→ **WHAT NEEDS TO BE DONE**
Pick out every line of the entries below where "velocity" occurs, and copy those lines.

━━━ DATA TO PROCESS

Simulation summary

wurtzite CdTe [P63mc], +4.5% shear strain between [11-20] and [1-100] | r2SCAN | theoretical bandgap: 1.12 eV; vs experimental value: CdTe (P63mc): band gap 1.47 eV (film, UV-Vis absorption)
CdHg3ZnS5 [R3m, #160] | PET-OMat-S (machine-learned potential) | mean atomic volume: 25.4 Å^3/atom
IrAsTe [Pmn21, #31] | r2SCAN-L (remark: doubtful: the gap is so narrow that the bands may be crossed or inverted) | theoretical bandgap: 0.08 eV
GeSi3 [P3m1, #156], +1.2% biaxial strain in the (0001) plane | WC | E_strain: 3.873 meV per atom | average of the two in-plane principal stresses (tension taken as positive): 2.472 GPa
MgCd2STe2 [I-4m2, #119] | PBEsol (remark: without LO-TO splitting) | ω_max(Γ): 285 cm-1
MgAg2GeSe4 [I-4] | r2SCAN+D3(BJ)-ATM | ΔE_f: -0.54 eV atom⁻¹
Sc3NiCu2 [P4/mmm, #123], on the lattice of Sc3NiZn2 | HSE06 | theoretical bandgap: 0.00 eV
Cs4K2Rb2SeS3 [Fmm2, #42] | PBEsol | VRH shear modulus G: 5.81 GPa | modulus of elasticity (Hill average): 15.57 GPa | ω_max(Γ) of the simulation cell: 167.1 cm-1 | excess enthalpy over a mechanical mixture of P-4m2 Cs2KRbS2 and P-4m2 Cs2KRbSe2: 1.679 meV per atom | Poisson's ratio (Hill): 0.341 | aggregate compressional wave velocity V_P: 2.713 km s⁻¹
Ag3Y6Al2In [Immm, #71] | HSE06 | mean atomic volume: 24.7 Å^3/atom
TiWAl [Cmcm] | PET-OMat-S (machine-learned potential) | mean atomic volume: 15.8 Å^3/atom
Sc4Se3STe2 [C2, #5] | r2SCAN | mean atomic volume: 26.6 Å^3/atom
SiGe [I212121, #24] | r2SCAN | theoretical bandgap: 0.64 eV; vs experimental value: Si0.5Ge0.5 (alloy, amorphous): optical gap 1.45 eV (film, hydrogenated a-Si,Ge:H, about 50 at.% Ge, glow discharge, Tauc plot)
Hf3Ru2Au [P4/mmm, #123] | WC | DOS within ~0.2 eV of E_F: 0.518 states/eV per atom
La4N2S3 [C2/c, #15], -1.5% uniaxial strain along [010] | r2SCAN (remark: without LO-TO splitting) | ω_max(Γ): 542 cm-1
Hf2Au3 [P4/nmm, #129], on the lattice of Ti2Au3 | r2SCAN | average nearest-neighbour interatomic distance: 2.779 angstrom | mean distance d_avg of the 10 nearest atoms from the Hf site: 2.858 angstrom
SrNbO2 [R-3m, #166] | rMGGAC | theoretical bandgap: 0.00 eV
Na3SbS4 [P-43m, #215] | LAK | effective mass of electrons: 0.40 m₀
Ti6AgIn [Pm-3] | HSE06 | bulk modulus B_0: 125 GPa
NaLa2RuO6 [C2/m, #12] | HSE06 (remark: not the ground state) | ΔE_f: -2.45 eV atom⁻¹
AuZnGe [F-43m, #216] | r2SCAN+SOC | theoretical bandgap: 0.00 eV
In4Ga2P3As3 [P3m1, #156], at 3 GPa | PET-OMat-S (machine-learned potential) | mean atomic volume: 24.9 Å^3/atom
Na4BaAs2 [R-3m] | PET-OMat-S+D3(BJ) (machine-learned potential) | VRH shear modulus G: 19.38 GPa | modulus of elasticity (Hill average): 47.58 GPa | elastic stiffness constant C11: 64.30 GPa | elastic stiffness constant C12: 18.45 GPa | elastic stiffness constant C13: 13.30 GPa | elastic stiffness constant C33: 47.30 GPa
Al5AsSb4 [Imm2, #44] | PBEsol | aggregate compressional wave velocity V_P: 4.836 km s⁻¹ | shear sound speed (polycrystalline): 2.712 km s⁻¹ | Debye temperature from elastic constants: 296.6 K
ZrTe2S6 [C2/m, #12] | HSE06+D3(BJ) | theoretical bandgap: 1.31 eV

━━━━━━

→ **ANSWER SPACE**
Cs4K2Rb2SeS3 [Fmm2, #42] | PBEsol | VRH shear modulus G: 5.81 GPa | modulus of elasticity (Hill average): 15.57 GPa | ω_max(Γ) of the simulation cell: 167.1 cm-1 | excess enthalpy over a mechanical mixture of P-4m2 Cs2KRbS2 and P-4m2 Cs2KRbSe2: 1.679 meV per atom | Poisson's ratio (Hill): 0.341 | aggregate compressional wave velocity V_P: 2.713 km s⁻¹
Al5AsSb4 [Imm2, #44] | PBEsol | aggregate compressional wave velocity V_P: 4.836 km s⁻¹ | shear sound speed (polycrystalline): 2.712 km s⁻¹ | Debye temperature from elastic constants: 296.6 K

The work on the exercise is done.